Task item A:
Answer these questions from the text on camels in Hollywood films.
(i) In what year is "Lawrence of Arabia" dated?
(ii) In which Jordanian town does the promotional short show camel teams arriving?
(iii) Who is named as the creator of "Benji"?
Task item B: In one or two sentences, explain why the caretaker in the closing joke of "Hawmps!" complains, according to the text on camels in Hollywood films.

Given text:
And yet, there are some Hollywood films that treat camels with respect and wonderment, even if they rarely get top billing.

For sheer beauty, nothing matches the scene in David Lean’s 1962 “Lawrence of Arabia” that introduces Omar Sharif’s Ali to Peter O’Toole’s Lawrence. On camelback, Sharif moves from the distance forward like a wavering, hallucinatory apparition against the wide-screen expanse of sand.

“Lawrence,” trying to stay true to the historical events upon which it is based, had its characters ride camels as confidently and naturally as soldiers would use horses in a Western. A promotional short, “The Camels Are Cast,” made while “Lawrence” was in production and included on the DVD, shows camel teams arriving in Maan, Jordan, hoping to be selected for the film. Some are from the Jordanian Desert Patrol. A narrator says the camels must be in perfect health and have personalities matching their owners’. “The fortunate ones selected will have a three-day trek across the baking desert bound for the capital city of Amman,” he also says.

Even the silly “Hawmps!,” loosely based by “Benji” creator Joe Camp on an actual experiment to create a U.S. Camel Corps, has some beautiful cinematography of camels riding into the sunset.

Then again, it also closes with a groaner that brings camel-movie humor to a new low. A caretaker on a camel farm complains because the barn is too far from the house: “Everyday, I walk a mile for these camels.”

Dataset excerpts:
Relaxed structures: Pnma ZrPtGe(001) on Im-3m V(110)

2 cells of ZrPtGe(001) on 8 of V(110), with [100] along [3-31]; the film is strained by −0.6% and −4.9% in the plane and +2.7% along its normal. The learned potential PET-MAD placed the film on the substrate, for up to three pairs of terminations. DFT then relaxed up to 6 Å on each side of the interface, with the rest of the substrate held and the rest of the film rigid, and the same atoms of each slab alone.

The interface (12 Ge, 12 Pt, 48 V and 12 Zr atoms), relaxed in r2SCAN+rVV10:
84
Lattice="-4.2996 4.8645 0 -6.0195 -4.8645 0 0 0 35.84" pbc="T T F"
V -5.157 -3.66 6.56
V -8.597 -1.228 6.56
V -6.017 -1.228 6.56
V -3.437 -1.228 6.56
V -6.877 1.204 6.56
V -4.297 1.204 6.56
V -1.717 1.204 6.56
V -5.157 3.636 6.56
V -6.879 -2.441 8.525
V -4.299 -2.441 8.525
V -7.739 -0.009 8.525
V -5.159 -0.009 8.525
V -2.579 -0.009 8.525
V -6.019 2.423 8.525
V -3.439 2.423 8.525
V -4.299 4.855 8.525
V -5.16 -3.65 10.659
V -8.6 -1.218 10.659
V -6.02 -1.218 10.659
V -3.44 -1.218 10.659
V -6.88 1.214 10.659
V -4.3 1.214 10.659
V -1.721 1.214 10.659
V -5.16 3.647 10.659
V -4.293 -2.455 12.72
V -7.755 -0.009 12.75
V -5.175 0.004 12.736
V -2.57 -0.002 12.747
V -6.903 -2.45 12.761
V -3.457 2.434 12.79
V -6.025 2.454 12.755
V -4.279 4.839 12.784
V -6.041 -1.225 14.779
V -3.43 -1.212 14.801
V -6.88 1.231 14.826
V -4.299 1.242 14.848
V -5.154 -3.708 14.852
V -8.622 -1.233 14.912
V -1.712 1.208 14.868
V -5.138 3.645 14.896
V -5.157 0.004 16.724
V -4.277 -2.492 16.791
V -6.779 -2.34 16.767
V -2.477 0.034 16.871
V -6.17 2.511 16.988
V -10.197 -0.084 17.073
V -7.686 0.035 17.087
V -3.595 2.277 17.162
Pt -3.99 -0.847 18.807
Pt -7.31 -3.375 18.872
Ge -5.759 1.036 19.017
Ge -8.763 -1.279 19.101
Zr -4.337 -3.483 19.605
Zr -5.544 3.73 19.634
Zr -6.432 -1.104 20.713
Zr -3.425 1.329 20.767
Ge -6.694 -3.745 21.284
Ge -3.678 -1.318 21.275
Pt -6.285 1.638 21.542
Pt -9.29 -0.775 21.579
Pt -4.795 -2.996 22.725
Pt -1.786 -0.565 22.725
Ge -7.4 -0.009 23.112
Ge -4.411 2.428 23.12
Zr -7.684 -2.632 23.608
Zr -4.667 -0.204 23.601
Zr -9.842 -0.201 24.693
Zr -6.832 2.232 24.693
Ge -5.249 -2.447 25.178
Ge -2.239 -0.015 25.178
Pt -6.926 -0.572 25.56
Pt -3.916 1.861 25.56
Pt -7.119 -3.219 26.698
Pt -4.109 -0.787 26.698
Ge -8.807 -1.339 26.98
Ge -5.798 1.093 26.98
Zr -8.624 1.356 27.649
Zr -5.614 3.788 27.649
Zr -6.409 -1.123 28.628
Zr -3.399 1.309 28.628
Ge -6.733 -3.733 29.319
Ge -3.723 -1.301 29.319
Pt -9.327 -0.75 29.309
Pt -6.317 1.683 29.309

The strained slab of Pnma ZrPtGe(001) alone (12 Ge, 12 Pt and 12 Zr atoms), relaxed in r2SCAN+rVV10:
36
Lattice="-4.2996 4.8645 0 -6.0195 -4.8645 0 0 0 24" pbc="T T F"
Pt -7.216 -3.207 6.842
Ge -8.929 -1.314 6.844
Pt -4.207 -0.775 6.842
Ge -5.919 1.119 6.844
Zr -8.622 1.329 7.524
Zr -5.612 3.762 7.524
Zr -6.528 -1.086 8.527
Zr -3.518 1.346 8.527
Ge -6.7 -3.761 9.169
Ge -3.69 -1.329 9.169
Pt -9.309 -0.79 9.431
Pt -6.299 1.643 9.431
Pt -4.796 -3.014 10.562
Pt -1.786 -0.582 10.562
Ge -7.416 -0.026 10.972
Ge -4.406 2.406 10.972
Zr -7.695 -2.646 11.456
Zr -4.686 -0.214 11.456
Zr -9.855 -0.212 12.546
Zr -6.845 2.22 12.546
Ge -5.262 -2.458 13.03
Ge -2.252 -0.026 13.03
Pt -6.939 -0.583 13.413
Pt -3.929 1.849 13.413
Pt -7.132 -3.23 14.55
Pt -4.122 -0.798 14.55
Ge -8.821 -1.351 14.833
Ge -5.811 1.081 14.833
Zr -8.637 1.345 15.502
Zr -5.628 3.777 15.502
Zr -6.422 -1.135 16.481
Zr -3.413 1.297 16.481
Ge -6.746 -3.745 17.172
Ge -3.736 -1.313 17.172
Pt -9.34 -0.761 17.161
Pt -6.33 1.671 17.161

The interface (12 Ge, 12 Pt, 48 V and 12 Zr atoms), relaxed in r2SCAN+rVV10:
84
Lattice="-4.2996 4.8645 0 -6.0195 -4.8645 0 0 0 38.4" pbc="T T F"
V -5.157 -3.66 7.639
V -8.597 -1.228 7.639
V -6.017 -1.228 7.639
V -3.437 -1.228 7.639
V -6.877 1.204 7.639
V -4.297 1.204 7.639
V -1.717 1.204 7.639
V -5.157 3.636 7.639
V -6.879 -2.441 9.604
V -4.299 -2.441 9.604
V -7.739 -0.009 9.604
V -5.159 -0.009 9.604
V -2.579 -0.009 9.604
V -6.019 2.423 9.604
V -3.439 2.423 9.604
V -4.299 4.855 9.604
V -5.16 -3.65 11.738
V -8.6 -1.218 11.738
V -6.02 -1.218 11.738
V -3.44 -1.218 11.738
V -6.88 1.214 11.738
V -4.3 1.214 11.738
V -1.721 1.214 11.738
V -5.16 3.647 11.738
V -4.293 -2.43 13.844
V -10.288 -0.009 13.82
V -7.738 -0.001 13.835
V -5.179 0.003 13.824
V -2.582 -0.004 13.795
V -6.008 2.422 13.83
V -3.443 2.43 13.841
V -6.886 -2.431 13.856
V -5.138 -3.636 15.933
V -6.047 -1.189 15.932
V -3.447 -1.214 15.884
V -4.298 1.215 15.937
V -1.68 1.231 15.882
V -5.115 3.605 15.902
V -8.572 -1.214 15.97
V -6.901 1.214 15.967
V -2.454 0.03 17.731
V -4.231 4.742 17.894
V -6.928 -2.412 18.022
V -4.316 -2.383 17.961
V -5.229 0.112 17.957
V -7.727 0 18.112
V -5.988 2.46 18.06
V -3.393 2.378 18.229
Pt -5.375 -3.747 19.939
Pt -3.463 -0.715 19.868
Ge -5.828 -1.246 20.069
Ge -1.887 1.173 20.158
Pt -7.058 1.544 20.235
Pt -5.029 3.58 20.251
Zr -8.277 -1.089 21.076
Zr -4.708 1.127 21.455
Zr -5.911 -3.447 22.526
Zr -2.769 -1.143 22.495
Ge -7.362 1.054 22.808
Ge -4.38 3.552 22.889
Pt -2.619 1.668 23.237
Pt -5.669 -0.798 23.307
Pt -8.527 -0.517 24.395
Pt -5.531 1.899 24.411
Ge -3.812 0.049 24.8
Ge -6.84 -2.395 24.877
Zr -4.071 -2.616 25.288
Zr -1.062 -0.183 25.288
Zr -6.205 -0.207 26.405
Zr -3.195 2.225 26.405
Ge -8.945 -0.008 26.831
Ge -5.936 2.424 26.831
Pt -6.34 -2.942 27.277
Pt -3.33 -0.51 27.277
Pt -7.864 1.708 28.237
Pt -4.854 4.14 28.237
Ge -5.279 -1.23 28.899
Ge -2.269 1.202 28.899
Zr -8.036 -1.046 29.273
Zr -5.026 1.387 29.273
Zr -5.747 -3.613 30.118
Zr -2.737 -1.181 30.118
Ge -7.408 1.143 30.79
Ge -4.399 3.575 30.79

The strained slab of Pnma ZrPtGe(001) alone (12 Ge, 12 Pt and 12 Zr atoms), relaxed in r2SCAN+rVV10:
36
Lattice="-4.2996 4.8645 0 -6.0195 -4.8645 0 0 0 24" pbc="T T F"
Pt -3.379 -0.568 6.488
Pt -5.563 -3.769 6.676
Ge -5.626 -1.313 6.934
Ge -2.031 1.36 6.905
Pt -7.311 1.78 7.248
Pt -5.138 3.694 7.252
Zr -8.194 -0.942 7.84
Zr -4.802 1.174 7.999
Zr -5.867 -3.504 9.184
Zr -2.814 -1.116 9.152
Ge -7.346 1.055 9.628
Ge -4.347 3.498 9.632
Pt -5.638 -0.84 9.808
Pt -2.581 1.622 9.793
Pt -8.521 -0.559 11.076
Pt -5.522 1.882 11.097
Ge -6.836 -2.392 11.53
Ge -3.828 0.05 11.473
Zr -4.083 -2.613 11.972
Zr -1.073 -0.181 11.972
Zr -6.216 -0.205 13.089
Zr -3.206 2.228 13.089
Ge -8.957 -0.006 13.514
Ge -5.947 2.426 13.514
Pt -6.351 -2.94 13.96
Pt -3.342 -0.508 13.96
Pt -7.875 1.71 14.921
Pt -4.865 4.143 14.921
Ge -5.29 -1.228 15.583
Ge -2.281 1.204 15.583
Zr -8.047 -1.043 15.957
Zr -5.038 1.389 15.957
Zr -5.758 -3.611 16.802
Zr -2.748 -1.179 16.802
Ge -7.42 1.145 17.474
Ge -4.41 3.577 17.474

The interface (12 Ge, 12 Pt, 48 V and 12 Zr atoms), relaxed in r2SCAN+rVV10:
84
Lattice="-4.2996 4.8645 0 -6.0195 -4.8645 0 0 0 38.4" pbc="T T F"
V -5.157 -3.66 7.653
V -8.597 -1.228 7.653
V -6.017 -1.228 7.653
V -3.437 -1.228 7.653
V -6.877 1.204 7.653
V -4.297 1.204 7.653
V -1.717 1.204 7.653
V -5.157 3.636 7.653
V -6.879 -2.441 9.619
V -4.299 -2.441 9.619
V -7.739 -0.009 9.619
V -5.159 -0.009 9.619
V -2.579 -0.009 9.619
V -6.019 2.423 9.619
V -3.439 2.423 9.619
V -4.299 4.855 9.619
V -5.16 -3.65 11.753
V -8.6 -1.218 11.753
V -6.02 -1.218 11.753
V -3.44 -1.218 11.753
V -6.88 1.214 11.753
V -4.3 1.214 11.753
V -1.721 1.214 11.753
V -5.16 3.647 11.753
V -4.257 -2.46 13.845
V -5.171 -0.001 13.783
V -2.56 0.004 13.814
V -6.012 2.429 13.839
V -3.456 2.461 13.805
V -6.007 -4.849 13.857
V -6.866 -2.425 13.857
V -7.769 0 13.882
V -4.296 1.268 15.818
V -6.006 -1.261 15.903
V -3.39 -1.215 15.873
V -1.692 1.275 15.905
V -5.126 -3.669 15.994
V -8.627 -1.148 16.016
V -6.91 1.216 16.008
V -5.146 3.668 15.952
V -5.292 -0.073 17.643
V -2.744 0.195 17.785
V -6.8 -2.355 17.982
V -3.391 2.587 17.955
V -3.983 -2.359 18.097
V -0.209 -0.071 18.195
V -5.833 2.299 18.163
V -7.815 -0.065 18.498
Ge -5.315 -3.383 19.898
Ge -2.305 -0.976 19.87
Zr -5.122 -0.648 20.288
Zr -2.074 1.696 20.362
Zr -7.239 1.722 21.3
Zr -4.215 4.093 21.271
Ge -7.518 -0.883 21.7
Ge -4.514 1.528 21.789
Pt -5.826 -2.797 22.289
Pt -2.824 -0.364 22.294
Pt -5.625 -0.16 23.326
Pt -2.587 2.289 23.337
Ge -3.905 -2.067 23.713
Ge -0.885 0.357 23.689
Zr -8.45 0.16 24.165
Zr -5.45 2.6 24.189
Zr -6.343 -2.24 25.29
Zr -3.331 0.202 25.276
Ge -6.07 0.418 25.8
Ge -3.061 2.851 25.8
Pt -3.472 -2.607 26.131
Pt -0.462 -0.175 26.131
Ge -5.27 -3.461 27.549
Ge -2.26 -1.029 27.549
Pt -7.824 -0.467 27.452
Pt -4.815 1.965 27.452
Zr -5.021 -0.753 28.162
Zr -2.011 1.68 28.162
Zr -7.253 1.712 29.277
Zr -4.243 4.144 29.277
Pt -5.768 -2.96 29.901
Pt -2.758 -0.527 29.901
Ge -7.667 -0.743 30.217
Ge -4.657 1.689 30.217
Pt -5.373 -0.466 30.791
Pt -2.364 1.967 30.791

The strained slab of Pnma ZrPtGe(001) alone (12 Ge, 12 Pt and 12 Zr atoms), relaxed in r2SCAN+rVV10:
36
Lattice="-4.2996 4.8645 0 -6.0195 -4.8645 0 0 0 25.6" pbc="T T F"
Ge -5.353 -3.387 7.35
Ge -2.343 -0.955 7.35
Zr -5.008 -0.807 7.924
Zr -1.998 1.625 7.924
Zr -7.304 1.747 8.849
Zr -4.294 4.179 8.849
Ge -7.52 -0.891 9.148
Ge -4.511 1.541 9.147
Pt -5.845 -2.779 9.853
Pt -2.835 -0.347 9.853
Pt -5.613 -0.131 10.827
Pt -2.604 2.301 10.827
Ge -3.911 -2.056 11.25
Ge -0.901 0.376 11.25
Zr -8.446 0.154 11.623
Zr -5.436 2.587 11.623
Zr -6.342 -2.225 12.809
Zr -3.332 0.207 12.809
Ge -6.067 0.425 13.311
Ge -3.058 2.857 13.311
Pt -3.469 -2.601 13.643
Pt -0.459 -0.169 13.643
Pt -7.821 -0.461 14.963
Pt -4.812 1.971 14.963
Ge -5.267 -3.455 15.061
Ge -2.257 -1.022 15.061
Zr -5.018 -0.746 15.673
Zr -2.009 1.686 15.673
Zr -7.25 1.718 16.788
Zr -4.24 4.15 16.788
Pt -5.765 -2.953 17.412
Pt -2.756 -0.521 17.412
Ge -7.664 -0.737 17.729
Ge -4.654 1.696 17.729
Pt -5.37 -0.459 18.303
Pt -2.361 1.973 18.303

Expected output A:
(i) 1962
(ii) Maan
(iii) Joe Camp

Expected output B: The caretaker, who works on a camel farm, complains because the barn is too far from the house.